René, what is the most important measurement of your properties performance?

René: Well, Patrick, we look at several things that go into this measurement including market rent and operating expenses; but, hands down, one of the most important measurements is net operating income. Here’s why: rent can vary all over the board. It can lean on age of the property, location, condition of the property, and operating expenses can vary all over the board. Some people self-manage and other people use a professional management company. That right there can make a difference between, say, five to eight percent of your overall operating expense.

There are also some factors like vacancy and credit loss that can weigh in. Net operating income is the most important measurement to gauge how effective your passive real estate is working for you.

What should a property’s occupancy rate be?

René: Well, appraisers and lenders use an industry standard of five percent for a vacancy factor. Most investors will typically apply their own formula. If nothing is reported, or if I have a client that’s looking at a property and the owner is a little vague on what is vacancy has been, and my investor is trying to look at the property to decide if he wants to buy, typically, what we’ll do is we’ll get a rent roll and we apply whatever vacancy factor my client is comfortable with. Often in aggressive markets, we’ll see it be as low as three percent, like in a campus area. All the way up to 10% for rougher properties where it’s a value-add situation or a really rough neighborhood, less than desirable.
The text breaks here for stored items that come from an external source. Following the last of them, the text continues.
{"formula": "TiTeS", "sg": "#8", "xc": "HSE06+D3(BJ)", "remark": "doubtful: the cell and its end members may not have kept one structure", "energy of mixing from TiTe2 and TiS2 in the R3m structure [meV/atom]": -3.331}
1. interstitial O in amorphous In-Ga-Zn-O with an In:Ga:Zn atomic ratio of 1:1:2, mean across sites, E<sub>F</sub> at CBM, reservoir ½O<sub>2</sub>: DFT-r2SCAN (remark: a learned potential made the glass; not checked against measurements, and a related check on crystals missed) formation energy at charge 0 0.73 eV, formation energy at charge -2 -0.92 eV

With r²SCAN+SOC, we obtain for Cᵢ[0] in ZrCuAl₂ (space group P4/mmm, #123) (32-atom cell, μi = μi(pure element)) (remark: doubtful: it includes the strain energy of another functional's geometry) an E_form of 0.7 eV.

Calculations on Co_Pd[0] in FeCoPdNi (space group P4mm, #99) (32-atom cell, μi = μi(pure element)) with vdW-DF2 (remark: doubtful: it includes the strain energy of another functional's geometry) yield an E_form of -0.8 eV.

DFT results

crystal; case; functional; remark; average reaction energy per molecule [eV]; reaction energy for returning the most weakly bound molecule to the layer [eV]
amorphous Al2O3 with 7.2×10¹⁴ OH/cm²; full inhibitor layer of octylphosphonic acid (bound by OctPO3H2 → OctPO3H2*), inhibitor coverage 4.5 nm⁻² (molecules), 1.11 nm² cell; rev-vdW-DF2//r²SCAN+rVV10; "r2SCAN+rVV10 missed its lab check on layers' densities and losses; one patch of a glass that a learned potential made; some protons have moved; the slab has a lower form"; -2.10; -1.81
clean (110) surface of molybdenum; full inhibitor layer of butyl(dimethylamino)dimethylsilane (bound by SiMe2(nBu)(NMe2) → SiC8H20N* + ½ H2), inhibitor coverage 2.0 nm⁻² (molecules), 1.54 nm² cell; rev-vdW-DF2//r²SCAN+rVV10; r2SCAN+rVV10 missed its lab check on layers' densities and losses; -1.32; -0.79
β-Si3N4(0001) with 6.0 OH/nm² and 6.0 NH/nm²; full inhibitor layer of trimethoxy(propyl)silane (bound by Si(nPr)(OMe)3 + H* → SiC5H13O2* + CH4O), inhibitor coverage 2.0 nm⁻² (molecules), 1.50 nm² cell; r²SCAN+rVV10; "this method missed its lab check on layers' densities and losses; the slab has a lower form; this layer may not form"; -0.83; -1.01
amorphous HfO2 with 6.7×10¹⁴ OH/cm²; full inhibitor layer of trimethylamine (bound by NMe3 → NMe3*), inhibitor coverage 1.7 nm⁻² (molecules), 1.19 nm² cell; r²SCAN+rVV10; "this method missed its lab check on layers' densities and losses; one more molecule would fit; one patch of a glass that a learned potential made; this layer may not form"; -0.97; -0.73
First-principles data

formula, space group, system, theory, electron affinity [eV]
K4CdCl6, R-3c, "(10-11) surface, terminated by K over Cl, from the bulk band edges", DFT-HSE06, 1.69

ordered PtS$_{1.6}$Se$_{0.4}$ (space group P$\bar{3}$m1, trigonal) (uniaxial [1$\bar{1}$00] strain of +3%, laterally clamped) was studied in r²SCAN+D3(BJ), where its calculated smallest direct gap equals 0.865 eV.
Zn$_6$TeS$_5$ (space group P31m, trigonal) was studied in PBE0, where its calculated smallest direct gap equals 3.590 eV.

| formula | system | functional | remark | Arrhenius activation energy of the reaction from the adsorbed state at 250 °C [eV] | log10 of the forward rate constant from the adsorbed state (s⁻¹) at 250 °C | base-10 logarithm of the reverse rate coefficient in s⁻¹ at 250 °C | log10 of the one-way (forward) rate per site in s⁻¹ at 250 °C, with no reverse reaction |
|---|---|---|---|---|---|---|---|
| methylated a-SiO$_{2}$ (SiOCH model) with 2.8 Si-CH$_{3}$ and 1.4 OH per nm² | reaction O-H* + Ru(cymene)(chd) → O-Ru(cymene)(chd·H)* (Ru(cymene)(chd) = (1,3-cyclohexadiene)(p-cymene)ruthenium) at a full inhibitor layer of (dimethylamino)trimethylsilane (bound by SiMe3(NMe2) + H* → SiC3H9* + C2H7N; 0.7 per nm²), 1.45 nm² supercell, gas pressure 10 Pa | transition-state theory on optB88-vdW//r²SCAN+rVV10 | not checked against measurements; from a constrained structure, not a true saddle; one patch of a glass that a learned potential made; the slab may have a lower form; with estimated vibrations | 1.57 | -3.3 | 1.0 | -8.4 |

DFT results

r²SCAN+rVV10 run on NaAgPb2F6 (R3) finished: bulk modulus = 44 GPa
r²SCAN+rVV10 run on HgAu2SnSe4 (I222) finished: bulk modulus = 25 GPa
GGA-PBE run on MgAu2Al (Fm-3m) finished: bulk modulus = 101 GPa
r²SCAN run on CaBe2Si2 (I4/mmm) finished: bulk modulus = 83 GPa
r²SCAN run on MoN (R-3m) finished: bulk modulus = 365 GPa [expt.: MoN (δ, hexagonal): bulk modulus = 345 GPa]
r²SCAN run on AcTaO4 (I41/a) finished: bulk modulus = 111 GPa
r²SCAN run on Ni4GaAs (Pmn21), spin polarisation off finished: bulk modulus = 174 GPa
r²SCAN run on Th2Au (I4/mcm) finished: bulk modulus = 84 GPa
GGA-PBE run on NaTl2YF6 (Fm-3m) finished: bulk modulus = 30 GPa
GGA-PBE run on HoIr2B2 (Fddd) finished: bulk modulus = 199 GPa
r²SCAN run on V3AuC (Pm-3m) finished: bulk modulus = 192 GPa
r²SCAN run on ScIr2C2 (P-3m1) finished: bulk modulus = 235 GPa
r²SCAN run on Y3Mg3NiSi2 (P-62m) finished: bulk modulus = 75 GPa
r²SCAN run on MgAu2Sn3Bi3 (R3m) finished: bulk modulus = 41 GPa
r²SCAN run on V2BC (Cmcm) finished: bulk modulus = 282 GPa
r²SCAN+rVV10 run on AgInTe2 (Pna21) finished: bulk modulus = 44 GPa [expt.: AgInTe2 (chalcopyrite, I-42d): bulk modulus = 29.6 GPa]
r²SCAN+rVV10 run on lithium monosilicide (I41/a) finished: bulk modulus = 56 GPa
r²SCAN run on Al4CO4 (Cc) finished: bulk modulus = 139 GPa
r²SCAN run on CsSnF5 (C2/m) finished: bulk modulus = 23 GPa
r²SCAN run on LiAl3O2N2 (P-3m1) finished: bulk modulus = 157 GPa
GGA-PBE run on Mo5SiB2 (I4/mcm) finished: bulk modulus = 270 GPa [expt.: bulk modulus = 277 GPa (single crystal, isotropic average of single-crystal elastic constants)]
r²SCAN run on LiBeN (P21/c) finished: bulk modulus = 99 GPa
r²SCAN run on face-centered cubic platinum, spin polarisation off finished: bulk modulus = 272 GPa [expt.: Pt (Fm-3m): bulk modulus = 278 GPa]
GGA-PBE run on alpha-lithium nitridoborate finished: bulk modulus = 71 GPa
First-principles data

formula, space group, system, method, electronic DOS in a window of about ±0.4 eV centered on the Fermi energy [states/eV per atom]
V2Al3, No. 12, "neutral Al-site vacancy (12-fold site), 30 atoms per supercell", DFT-LDA, 0.681
LaIr4B4, No. 86, -, rev-vdW-DF2, 0.344
SrCa3Rh, No. 2, -, r2SCAN meta-GGA, 0.656
AgSbSe3, No. 12, -, r2SCAN meta-GGA, 0.413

Calculated properties

## Cr2PbRb3O4 (P1, No. 1)
r²SCAN+rVV10 results
volume per atom: 22.8 Å³ per atom

## CaGe2F6 (Fdd2, No. 43)
PBE results
mass density: 2.06 g/cm³
energy relative to competing phases: 10 meV per atom
cohesive energy per atom: 4.53 eV atom⁻¹

## Ti2Cu2Rb3Cl13 (Pmm2, No. 25)
r²SCAN+rVV10 results
mass density: 3.14 g/cm³
energy relative to competing phases: 19 meV per atom
cohesive energy per atom: 3.71 eV atom⁻¹

## KAg2SbS4 (I-42m)
HSEsol results
theoretical band-gap energy: 1.50 eV

## CrTlF4 (C2/c, No. 15)
r²SCAN+U results
maximum magnetic moment on an individual atom: 2.37 Bohr magnetons
net magnetization: 0.00 T
lowest energy among non-FM spin configurations, referenced to FM: -5 meV per magnetic atom

## YNaSe2 (R-3m, No. 166)
HSE06 results
theoretical lowest direct bandgap: 3.73 eV

## Ni2Hg3Se2F6 (P-3m1, No. 164)
r2SCAN results
maximum magnetic moment on an individual atom: 1.70 Bohr magnetons
net magnetization: 0.20 T
lowest energy among non-FM spin configurations, referenced to FM: 0.0 meV per magnetic atom

## KLaTi2O6 (P4/mmm)
r2SCAN results
volume per atom: 11.9 Å³ per atom

## ZnFe2Na4As4 (I-42m, No. 121)
r²SCAN+rVV10 results
net magnetic moment μ: 0.00 μ_B/atom

## Hf2ON2 (P-3m1, No. 164)
r2SCAN results
mass density: 11.24 g/cm³
energy relative to competing phases: 165 meV per atom
cohesive energy per atom: 7.33 eV atom⁻¹

## LiFeO5As (P-1, No. 2)
r²SCAN+U results
theoretical lowest direct bandgap: 0.42 eV

## CrAl3O6 (R-3, No. 148)
r²SCAN+U results
ΔHf: -3.12 eV atom⁻¹

## chalcopyrite manganese germanium phosphide
PBE results
mass density: 3.87 g/cm³
energy relative to competing phases: 275 meV per atom
cohesive energy per atom: 3.74 eV atom⁻¹

## CuNi2TeO6 (P1)
r2SCAN results
mass density: 6.45 g/cm³
energy relative to competing phases: 36 meV per atom
cohesive energy per atom: 4.29 eV atom⁻¹

## Ni3W3BP2 (P-6, No. 174)
r2SCAN results
mass density: 12.77 g/cm³
energy relative to competing phases: 69 meV per atom
cohesive energy per atom: 5.99 eV atom⁻¹
Fermi-level density of states: 0.51 per eV per atom

## MoMnLa2O6 (P21/c, No. 14)
r²SCAN+U results
remark: the magnetic order is undecided
net magnetic moment μ: 0.30 μ_B/atom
Calculated properties

We ran LAK with a full core hole on r²SCAN geometries on an O atom (neighbours Ga at 1.80 Å (which has 4 O), Zn at 1.99 Å (4 O), Zn at 2.04 Å (5 O)) in amorphous InGaZnO4 (defect-free, quenched sample 1, rearranged to a lower form, 1 eV broadening, energy scale calibrated to ZnO's measured peak) (remark: not checked against measurements; a learned potential made the glass) and found that its peak cross-section of the O K-edge absorption (1st of 2 peaks) is 0.93 Mb and its peak cross-section of the O K-edge absorption (2nd of 2 peaks) is 0.88 Mb.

{"formula": "Co6Fe", "sg": "R-3", "xc": "a learned potential, quasi-harmonic to first order, on a structure that the potential relaxed and DFT didn't", "thermal expansion along c at 300 K by a learned potential [10⁻⁶/K]": 12.1}
{"formula": "Cd2Na", "sg": "P6/mmm", "case": "(10-11)-oriented surface", "xc": "DFT (PBEsol)", "work function [eV]": 3.30}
Computed values

Crystal & System & Functional & Remark & Result \\
\hline
interstitial O in loosely packed, low-density amorphous InGaZnO$_4$ (4.75 g/cm³) & peroxide site, bond lengths at q = 0: O(1)–Zn 2.01 Å, O(1)–In 2.25 Å, O(2)–Ga 1.90 Å, O(2)–In 2.27 Å & HSE06 (relaxed in HSE06) & a learned potential made the glass; not checked against measurements, and a related check on crystals missed; one site in one model & transition level above valence band (0/-2) 1.61 eV \\
α-cristobalite SiO$_2$(101) slab with single (Q3) silanols at a coverage of 4.9 nm⁻² & O atom (in C2H8HfInO3; bonded to Hf and In; accepting an H bond from O) of the adsorbed product of the step Hf-O-H* + InMe3 → Hf-O-InMe2* + CH4 (earlier: HfCl4 binds at O-H and loses Cl as HCl, then H2O replaces the grafted group's Cl with OH, releasing HCl (three times)), θ = 0.61 nm⁻² & r2SCAN ΔSCF on r2SCAN+rVV10 geometries & not checked against measurements; the product may have lower forms & core-level O 1s binding-energy shift (relative to O bonded to 2 H in gaseous H2O) -4.39 eV; initial-state part of the O 1s shift (relative to O bonded to 2 H in gaseous H2O) -0.70 eV; final-state (screening) part of the O 1s shift (relative to O bonded to 2 H in gaseous H2O) -3.69 eV \\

[DFT-LDA] monoclinic CoPt7Ni6 in C2/m, monoclinic, uniaxial strain ∥ [001]: +1%: a-axis length = 8.015 Å, unit-cell edge length b = 3.747 Å, cell parameter along the c axis = 11.96 Å, calculated density = 16.73 g/cm³, mean nearest-neighbor separation = 2.572 Å, shortest center-to-vertex distance in the Ni coordination polyhedron = 2.569 Å
[r²SCAN] cubic TiGe in F-43m, cubic: calculated density = 4.054 g/cm³, mean nearest-neighbor separation = 2.521 Å, a-axis length = 5.823 Å, ⟨d_NN⟩ (Ti site, 4-fold coordination) = 2.521 Å; vs experimental value: TiGe (orthorhombic, Pmm2): density = 5.86 g/cm³
[WC] hexagonal InScO3 in P63/mmc, hexagonal, +1% equibiaxial strain in (0001), other strain components zero: theoretical energy gap = 2.14 eV
[PBE+D3(BJ)] hexagonal VSeS in P-6m2, hexagonal: calculated density = 5.017 g/cm³, mean nearest-neighbor separation = 2.396 Å, a-axis length = 3.211 Å, cell parameter along the c axis = 24.02 Å, ⟨d_NN⟩ (V site, 6-fold coordination) = 2.409 Å
[revTPSS] tetragonal InBN2 in P-4m2, tetragonal, uniaxial strain ∥ [110]: +1.5% (remark: without LO-TO splitting): ω_max(Γ) = 866 cm⁻¹
[GGA-PBE] BaNaAgSnSe4 in C2, at 2 GPa: lowest ω_opt(Γ) (< 0 if imaginary) = 29.33 cm⁻¹
[r²SCAN] trigonal In3NSb2 in P3m1, trigonal: average volume per atom = 28.1 Å³/atom
[MACE-MPA-0 (machine-learned potential)] trigonal Pb6S5Te in P3m1, trigonal: E_f = -0.42 eV per atom
[GGA-PBEsol] monoclinic Ag2PdSn in Pm, monoclinic, biaxially strained by -1% in the (100) plane: DOS near E_F (about ±0.2 eV) = 0.352 states/eV per atom, E_strain = 1.639 meV atom⁻¹, average in-plane stress (tensile positive) = -1.620 GPa
[optB86b-vdW] trigonal ordered In0.5Al0.5N in P3m1, trigonal: m_h* (harmonic average over directions) = 0.403 m0
[GFN1-xTB (tight binding)] trigonal GaAl2P3 in P3m1, trigonal, biaxially strained by -0.8% in the (0001) plane: E_strain = 1.211 meV atom⁻¹, average in-plane stress (tensile positive) = -1.164 GPa
[HSE06@PBE] orthorhombic Ga2Al2SbAs3 in Fmm2, orthorhombic, strained +3.6% in shear between [001] and [010]: theoretical E_g^dir = 1.247 eV
[bond-order (force field)] trigonal Cd3Se2Te in P3m1, trigonal, biaxially strained by +1% in the (0001) plane (remark: without LO-TO splitting): ω_max(Γ) = 216 cm⁻¹
[GGA-PBEsol] orthorhombic CuGaSiO4 in I212121, orthorhombic, P = 3 GPa: average volume per atom = 11.0 Å³/atom
[MACE-MPA-0 (machine-learned potential)] tetragonal Th2Cu in I4/mcm, tetragonal, in the unit cell of Th2Au (remark: without LO-TO splitting): ω_max(Γ) = 130 cm⁻¹
[GGA-PBE] Sn3S4Se2, nanosheet, in the unit cell of Mo3S4Se2 (remark: doubtful): DOS near E_F (about ±0.2 eV) = 0.377 states/eV per atom
[rev-vdW-DF2] hexagonal B2NAs in P-6m2, hexagonal: average volume per atom = 13.5 Å³/atom
[mBJ] orthorhombic Na4Mg2SeS3 in Fmm2, orthorhombic: theoretical E_g^dir = 4.651 eV
[GGA-PBEsol] tetragonal InGa2AlAs4 in P-4m2, tetragonal, uniaxial strain ∥ [100]: -3.6% (remark: doubtful: the gap is so narrow that the bands may be inverted): m_h* (harmonic average over directions) = 0.060 m0
[GGA-PBEsol] trigonal HfGeSi2O8 in P3m1, trigonal: conduction-band effective mass = 0.64 m0
[GGA-PBE] Cu2GaAlO4 in P-3m1: average volume per atom = 10.8 Å³/atom
[PET-MAD-S 1.6 (machine-learned potential)] rhombohedral PdSnSb2 in R3m, rhombohedral, strained +1.5% in shear between [11-20] and [1-100]: E_strain = 0.189 meV atom⁻¹, shearing stress = 0.148 GPa
[GGA-PBEsol] tetragonal PbAl2SnO6 in P4/mmm, tetragonal, P = 1.5 GPa (remark: doubtful): DOS near E_F (about ±0.2 eV) = 0.194 states/eV per atom
[r2SCAN+rVV10] orthorhombic Ru3Ni in Cmc21, orthorhombic, uniaxial strain ∥ [001]: -3%: DOS near E_F (about ±0.2 eV) = 1.010 states/eV per atom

But, part of that fact that rules into that is slow performance in preparing properties to have them go back out on the market. If a tenant moves out and it takes your property manager, say, two weeks to turn that unit and get it ready to put it back on the market, and then another two weeks to fill it with a good tenant, you’ve just experienced a four percent vacancy factor because every week of vacancy equals two percent per annum for a vacancy factor.

The faster you can turn around a unit, obviously, the less vacancy you’ll experience. There’s really no exact number due to all the variables, but I would say that the industry standard is really three to five percent for the vacancy factor and your occupancy. You’re ultimately shooting for 100% occupancy, but you do have some of those turnover issues that you have to contend with.